Fancier Science Deficient: Neither Ancient Societal Species Has Sufficient Policies

English is a ridiculous language.

Upon even the most cursory inspection, the grammar, spelling, and usage rules appear only to exist so that the exceptions have something to lean against.

The "science" of the language, as intricate and exhaustive as it represents itself to be in tomes such a Fowler's Modern English Usage or the venerable Oxford English Dictionary, is in reality relegated to the status of the movies at The Oscars: mere gray backdrop for the real action of who shows up wearing whom, on whose arm, attending which stunning post smile-when-you-don't-mean-it party.

Yes, rules are rules, except when they aren't, as in most of English spelling.

Thus the reality of an unfortunate native-tongue speaker of a straight-up, WYSIWYG language such as German or Latin, where the rules are reliable and sturdy on their little brown legs, and leaning is discouraged as slothful. Learning English sucks. And there's a statement you can take to the bank.

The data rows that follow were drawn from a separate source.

Within DD-RSH-CAM with spin-orbit coupling, CaHgO$_2$ (space group R-3m) is found to have a calculated band gap of 5.16 eV. Within r2SCAN+rVV10, MnIrO$_4$ (space group Cmmm) is found to have a calculated band gap of 0.00 eV. Mg$_3$TeO$_6$ (space group R-3) was studied in r2SCAN+rVV10, where its calculated band gap equals 4.05 eV. Pb$_3$GeS$_4$ (space group Pmn2$_1$) was studied in HSE, where its calculated band gap equals 1.26 eV. ZrSnO$_3$ (space group R-3) was studied in G0W0 with spin-orbit coupling, where its calculated band gap equals 3.87 eV. CaRh2O4 (space group Pnma) was studied in r2SCANh, where its calculated band gap equals 2.27 eV. Within HSE, La$_3$SbN$_2$ (space group Pmmn) is found to have a calculated band gap of 0.22 eV. CsAgNpS$_3$ (space group Cmcm) was studied in HSE, where its calculated band gap equals 2.02 eV. Within an optimally tuned hybrid with spin-orbit coupling, α-SnSe (space group Pnma) is found to have a calculated band gap of 1.02 eV. When it is measured, the band gap is 0.9 eV (orthorhombic GeS type). AuSiP (space group R3m) was studied in HSE, where its calculated band gap equals 1.38 eV. Sr2CdAs2 (space group Cmc21) was studied in r²SCAN, where its calculated band gap equals 0.97 eV. Within HSE, Nd3NS3 (space group Pnma) (remark: 4f levels left out) is found to have a calculated band gap of 1.91 eV. Within HSE, Y$_4$Al$_4$O$_{11}$ (space group P1) is found to have a calculated band gap of 2.76 eV. Within DD-RSH-CAM with spin-orbit coupling, PbTi$_3$O$_7$ (space group P2$_1$/m) is found to have a calculated band gap of 4.03 eV. BeGeAsP (space group Cc) was studied in G0W0 with spin-orbit coupling, where its calculated band gap equals 1.54 eV. Within GGA-PBEsol, VCoAs (space group Pnma) is found to have a calculated band gap of 0.00 eV. olivine Mg$_2$GeO$_4$ was studied in DD-r2SCANH with spin-orbit coupling, where its calculated band gap equals 7.44 eV. Experiment gives Mg2GeO4 (spinel, Fd-3m) an optical gap of 5.1 eV (film, spectroscopic ellipsometry). Ho$_2$O$_2$S (space group P-3m1) was studied in r²SCAN (remark: 4f levels left out), where its calculated band gap equals 3.40 eV. HfSnO$_3$ (space group R-3) was studied in HSE06+D3, where its calculated band gap equals 2.92 eV. C$_{10}$N$_2$SeF$_6$ (space group P2$_1$) was studied in DD-r2SCANH with spin-orbit coupling, where its calculated band gap equals 3.70 eV. Within HSE, CuGeSiP$_3$ (space group Cm) is found to have a calculated band gap of 0.38 eV. Within HSE, bixbyite In$_2$O$_3$ (space group Ia-3) is found to have a calculated band gap of 2.60 eV. In experiments on it, the band gap is 2.8 eV (cubic, direct). Ca3NF3 (space group Pm-3m) was studied in r2SCAN+rVV10, where its calculated band gap equals 2.50 eV. Within G0W0 with spin-orbit coupling, LiTaTeO$_6$ (space group R3) is found to have a calculated band gap of 4.84 eV.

According to r2SCAN, LaPd3 (space group P63/mmc) (remark: without LO-TO splitting) has a highest zone-center phonon of 159 cm-1.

DFT-r2SCAN predicts that TiRhCuGa (F-43m, No. 216) ((111) in-plane biaxial strain of +2.4%, no out-of-plane cell relaxation) has an avg. NN distance rNN of 2.601 Å, a smallest first-neighbour distance of gallium of 2.589 Å and a longest Ga–neighbour distance in the first coordination sphere of 2.682 Å.
MS2 predicts that CaNiAgSi2 (I-4m2, No. 119) (remark: doubtful: it includes the strain energy of another functional's geometry) has a formation energy per atom of -0.25 eV/atom.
formula  case  method  remark  ¹⁷O quadrupole coupling constant (C_Q) [MHz]
a-InGaZnO4 cooled at a rate of 270 × 10¹² K/s  O atom (bonded to 2 In and 2 Zn at 1.99 to 2.50 Å), defect-free, quenched sample 2  LAK on r2SCAN geometries  such values missed their lab check; a learned potential made the glass; the sign means little, as η is near 1  3.18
Computed values

[r2SCAN] RbPO3 [P21/c]: bulk modulus = 29 GPa
[HSE06] Ba2PbWO6 [Fm-3m, no. 225]: calculated band gap = 2.6 eV
[r2SCAN+rVV10] Bi2TaO5 [P2/c, no. 13]: density = 9.32 g/cm³, energy above competing phases = 40 meV/atom, cohesive energy = 5.56 eV/atom, states at Fermi level = 0.03 per eV per atom
[r2SCAN] Co3NiSn2 [P3, no. 143]: volume = 15 Å³ per atom
[r2SCAN] ordered In0.6Al0.4N [C2, no. 5]: magnetic moment = 0.0 μB per atom
[r2SCAN+rVV10] Mn3ZrS5 [P2/c, no. 13]: largest atomic moment = 4.29 μB, magnetisation = 0.00 T, lead of parallel spins over the best other order = -107 meV per magnetic atom
[r2SCAN] CaBi2TeSe3 [R3m, no. 160]: magnetic moment = 0.0 μB per atom
[r2SCAN] Zr2AgB3 [R3m]: shear modulus = 101.6 GPa, Young's modulus = 252 GPa
[r2SCAN+rVV10] Rh2Te6O15 [R-3], (11-20) surface (remark: perhaps lowered by a distortion): surface energy = 0.9 J/m²
[spin-polarised G₀W₀@HSE06 (with r2SCAN+U's spin-orbit coupling added)] K2LiTi5O12 [P1, no. 1], start: HSE06: band gap by G0W0 from HSE06 with spin-orbit coupling = 2.99 eV, splitting of the conduction edge between the spins by G0W0 from HSE06 with spin-orbit coupling = 2.38 eV, margin from the conduction edge up to the lowest empty d level by G0W0 from HSE06 with spin-orbit coupling = 2.40 eV
[r2SCAN] YTi3N5 [P6_3/mmc, no. 194]: magnetic moment = 0.0 μB per atom
[HSE06] tobermorite (Ca5Si6O17·5H2O) [Cm, no. 8]: calculated least direct gap = 6.23 eV
[r2SCAN] MnAl3Ge [P-1, no. 2], no spin: calculated band gap = 0.0 eV
[r2SCAN+U] bismuth manganese trioxide [P2_1/m, no. 11]: shear modulus = 43 GPa, Young's modulus = 110 GPa
[r2SCAN] ordered MgSe0.2S0.8 [I4/mmm, no. 139]: formation energy = -1.6 eV per atom
[r2SCAN] WNF [P3, no. 143]: density = 10.16 g/cm³, energy above competing phases = 24 meV/atom, cohesive energy = 5.96 eV/atom, states at Fermi level = 0.04 per eV per atom
[r2SCAN+rVV10] CuRu2OI6 [C2/m]: density = 6.09 g/cm³, energy above competing phases = 46 meV/atom, cohesive energy = 3.19 eV/atom, states at Fermi level = 0.53 per eV per atom
[r2SCAN+rVV10] VSI [P2_1/m, no. 11] (remark: the magnetic order is undecided): largest atomic moment = 1.74 μB, magnetisation = 0.30 T, lead of parallel spins over the best other order = 1 meV per magnetic atom
[r2SCAN+rVV10] PtGa2SiS6 [C2/m, no. 12]: density = 4.70 g/cm³, energy above competing phases = 63 meV/atom, cohesive energy = 4.22 eV/atom
[r2SCAN] Ni3Pd4Zn [P4/mmm, no. 123] (remark: the magnetic order is undecided): magnetic moment = 0.0 μB per atom
[r2SCAN] TiAu6 [I4/mmm, no. 139]: volume = 19 Å³ per atom
[HSEsol] (NO2)2Zr4(NO3)(PO4)2(OH)F10 [P1, no. 1]: volume = 18 Å³ per atom
[r2SCAN+rVV10] Co2NiCu3As3 [P2_1/m, no. 11]: density = 8.55 g/cm³, energy above competing phases = 43 meV/atom, cohesive energy = 4.19 eV/atom, states at Fermi level = 0.36 per eV per atom
[r2SCAN] Li4MgFe4Co2SiAs5 [Cmm2, no. 35]: calculated band gap = 0.0 eV
[r2SCAN] CuGaAl2O5 [P21/m]: density = 4.97 g/cm³, energy above competing phases = 17 meV/atom, cohesive energy = 5.62 eV/atom
[G₀W₀@r2SCAN (with r2SCAN's spin-orbit coupling added)] barium titanium trisulfide [Pnma, no. 62]: calculated least direct gap by G0W0 with spin-orbit coupling = 1.11 eV, calculated excess of the least direct gap over the band gap by G0W0 with spin-orbit coupling = 0.00 eV
[r2SCAN] Bi3InIr4O14 [R-3m, no. 166]: formation energy = -1.2 eV per atom
[r2SCAN+rVV10] germanium ditelluride [I-42d, no. 122]: volume = 34 Å³ per atom
[r2SCAN+U] CaFe8In4V2O24 [P-3m1]: magnetic moment = 0.0 μB per atom
[r2SCAN+rVV10] CuAuGeSe3 [P-1, no. 2]: density = 6.61 g/cm³, energy above competing phases = 72 meV/atom, cohesive energy = 3.52 eV/atom
[r2SCAN+U+rVV10] Ca3Co2O5Br2 [Imm2]: bulk modulus = 51 GPa
[PBEsol] Nb4Si [R-3, no. 148]: magnetic moment = 0.0 μB per atom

First-principles data

## Sc2RuPt (#225)
r2SCAN results
free-carrier plasma frequency: 4.07 eV
RMS Fermi velocity: 6.90 ×10⁵ m/s
ρ_0λ product: 21.8 ×10⁻¹⁶ Ω m²

## C13H13BrO3S (#2)
r2SCAN+rVV10 results
electron effective mass at 12° from the normal to the ac plane: 2.8 mₑ
effective electron mass at 21° to the [1−1−1] direction: 9.7 mₑ
effective electron mass at 5° to the [101] direction: 32 mₑ

## MnInTiSe3 (#11)
r2SCAN results
hydrostatic pressure coefficient of the energy gap: -109 meV/GPa
calculated band-gap deformation potential dE_g/d ln V: 2.99 eV
calculated logarithmic volume derivative of the minimum direct bandgap: 2.45 eV
d ln M/d ln V: 0.21
bulk modulus (K): 27.3 GPa

## Na2Li2NiF6 (#162)
r2SCAN+U results
net magnetic moment μ: 0.2 Bohr magnetons per atom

Calculated properties

Crystal, Space group, System, Functional, Work function [eV]
orthorhombic Sc3P, Pnma, "(100)-oriented surface, outermost layer half a plane of Sc, subsurface Sc", r2SCAN, 3.18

Computed values

Crystal; Symmetry; Case; Functional; Formation enthalpy [eV per atom]; measured
intermetallic Ta3Co2Be; Fd-3m; -; r2SCAN; -0.15; -
barium lanthanum bismuth oxide (Ba2LaBiO6); P21/c; -; PBE; -2.37; -
MnGaAl; I4mm; -; r2SCAN; -0.13; -
potassium manganese bromide (K2MnBr6); I4/m; -; r2SCAN; -1.35; -
Li4Pt2PbSi; I-42d; no spin; r2SCAN; -0.63; -
intermetallic Sr6NiCdSn; Immm; -; r2SCAN; -0.24; -
cesium protactinium selenide (CsPaSe3); Pnma; -; r2SCAN+rVV10; -1.59; -
NaSbTe2; Fdd2; -; r2SCAN; -0.54; -
Ni2SiO4; Fd-3m; -; r2SCAN; -1.96; formation enthalpy -328 kcal/mol (spinel, 298 K)
lithium osmium oxide (LiOsO3); P321; -; r2SCAN; -1.47; -
silver strontium tin selenide (Ag2SrSnSe4); I222; -; HSE06; -0.80; -
gold aluminum sulfide (AuAlS2); I-42d; -; r2SCAN+rVV10; -0.69; -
First-principles data

* ordered InTe0.5Se0.25S0.25 (Cm): PET-MAD-S 1.6+D3(BJ) (machine-learned potential) cell volume per atom 31 Å3/atom
* zinc-blende ScN (F-43m): DFT (PBEsol) cell volume per atom 14 Å3/atom [expt.: ScN (Fm-3m): volume 11.39 Å³/atom (diffraction)]
* AlPO4 (P21): DFT (PBE) cell volume per atom 16 Å3/atom [expt.: AlPO4 (P3221): volume 12.88 Å³/atom (298 K, diffraction)]
* MgTe (Fm-3m): DFT (PBEsol) cell volume per atom 26 Å3/atom [expt.: MgTe (P63mc): volume 32.42 Å³/atom (diffraction)]
* PdAu (P4/nmm): SevenNet-l3i5 (machine-learned potential) cell volume per atom 17 Å3/atom
* In6SbAs4P (Cm): r2SCAN meta-GGA cell volume per atom 29 Å3/atom
* Ni (nickel) (Fm-3m): DFT (PBE) cell volume per atom 11 Å3/atom [expt.: volume 10.94 Å³/atom (293 K, diffraction)]
* B20 cobalt monosilicide: PET-OMat-S (machine-learned potential) cell volume per atom 11 Å3/atom
* ordered AlAs0.75P0.25 (P-43m): DFT-LDA cell volume per atom 22 Å3/atom
* S (sulphur) (P4/mmm): PET-OMat-S (machine-learned potential) cell volume per atom 17 Å3/atom [expt.: S (Fddd): volume 25.76 Å³/atom (298 K, diffraction)]
* Cd12S9Te2Se (P31m): Stillinger-Weber (force field) cell volume per atom 26 Å3/atom
* Mg3In2SiO8 (Cm): SevenNet-0 (machine-learned potential) cell volume per atom 12 Å3/atom
* Si2CGe (Pmn21): MACE-MPA-0 (machine-learned potential) cell volume per atom 15 Å3/atom
* Zn4SeS3 (P-43m): DFT (PBEsol) cell volume per atom 21 Å3/atom
* Al6P2Sb3As (Cm): PET-OMAD-S (machine-learned potential) cell volume per atom 25 Å3/atom
* FeCoB2 (I-4m2): DFT (PBEsol) cell volume per atom 8 Å3/atom
* InAl2As3 (Imm2): DFT (PBE) cell volume per atom 25 Å3/atom
* α-cristobalite GeO2 (P41212): PBE+D3(BJ) cell volume per atom 14 Å3/atom [expt.: GeO2 (P42/mnm): volume 9.23 Å³/atom (diffraction)]
* In4TeSSe2 (Cm): PET-MAD-S 1.6+D3(BJ) (machine-learned potential) cell volume per atom 30 Å3/atom
* SbNbN2Cl2 (R3m): PBE+D3(BJ) cell volume per atom 17 Å3/atom
* CsCNS (Pnma): PET-OMat-S (machine-learned potential) cell volume per atom 28 Å3/atom [expt.: volume 26.31 Å³/atom (diffraction)]
* B4PN3 (P-43m): GFN1-xTB (tight binding) cell volume per atom 7 Å3/atom
* WRu3 (P63/mmc): DFT (PBEsol) cell volume per atom 14 Å3/atom
* RuCoPt3Al5 (Amm2): DFT (PBE) cell volume per atom 14 Å3/atom
* ordered Hf0.5Ti0.5Sn0.5Si0.5O4 (I-4m2): PBE+U+D3(BJ)-ATM cell volume per atom 12 Å3/atom
* CdCl2 (cadmium(II) chloride) (R-3m): PET-OMat-S+D3(BJ) (machine-learned potential) cell volume per atom 25 Å3/atom [expt.: volume 24.94 Å³/atom (diffraction)]
* N-phase sodium niobium oxide: PET-OMat-S (machine-learned potential) cell volume per atom 13 Å3/atom [expt.: volume 11.93 Å³/atom (84 K, diffraction)]
* CoPd (Pmmn): DFT (PBEsol) cell volume per atom 13 Å3/atom
* Al5P3N2 (R3m): PET-MAD-S 1.6 (machine-learned potential) cell volume per atom 16 Å3/atom
* MgCdO2 (P4/mmm): DFT (PBEsol) cell volume per atom 12 Å3/atom
* NaAg3I4 (P-43m): RPBE cell volume per atom 42 Å3/atom
* LuRu2Si2 (I4/mmm): DFT (PBE) cell volume per atom 16 Å3/atom [expt.: volume 16.06 Å³/atom (diffraction)]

DFT results

Q: What does rSCAN give for Nb2VB6 in R-3m (remark: doubtful: it includes the strain energy of another functional's geometry)?
A: The energy of mixing from VB2 and NbB2 in the P6/mmm structure is 30.01 meV/atom.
Cu2SeBr3 (space group C2/m, #12) | hybrid DFT (HSE06) | largest magnitude of the magnetisation integrated over one Cu-centred atomic sphere 0.34 Bohr magnetons | largest magnitude of the magnetisation integrated over one Br-centred atomic sphere 0.10 Bohr magnetons
Fe3CoPt6 (space group P21/m) | DFT (r2SCAN) | net spin moment 1.44 μB per atom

Take the title of this post. Aside from the word "has" (and were I less lazy, I'm sure I could have come up with a substitute that would have further proved my point), every word is both perfectly spelled, and yet breaks The Rule "I before E, except after C."

And that's just the Coles/Cliff notes version of the rule. The full version is, "I before E, except after C, or when sounding as "A" as in "neighbour" or "weigh." And even within that expanded rule, one encounters the Canadian versus American spelling contoversy of "'u,' versus 'no u.'" And even at THAT, one encounters the "What is the correct way to indicate a quotation within a quotation?" question.

Shit.

It's enough to make both a linguiphile and an ESL struggler take up drinking cheap liquor. No wonder you can never find a seat at a bar these days.


All I can say is, English is weird. And WONDERFUL!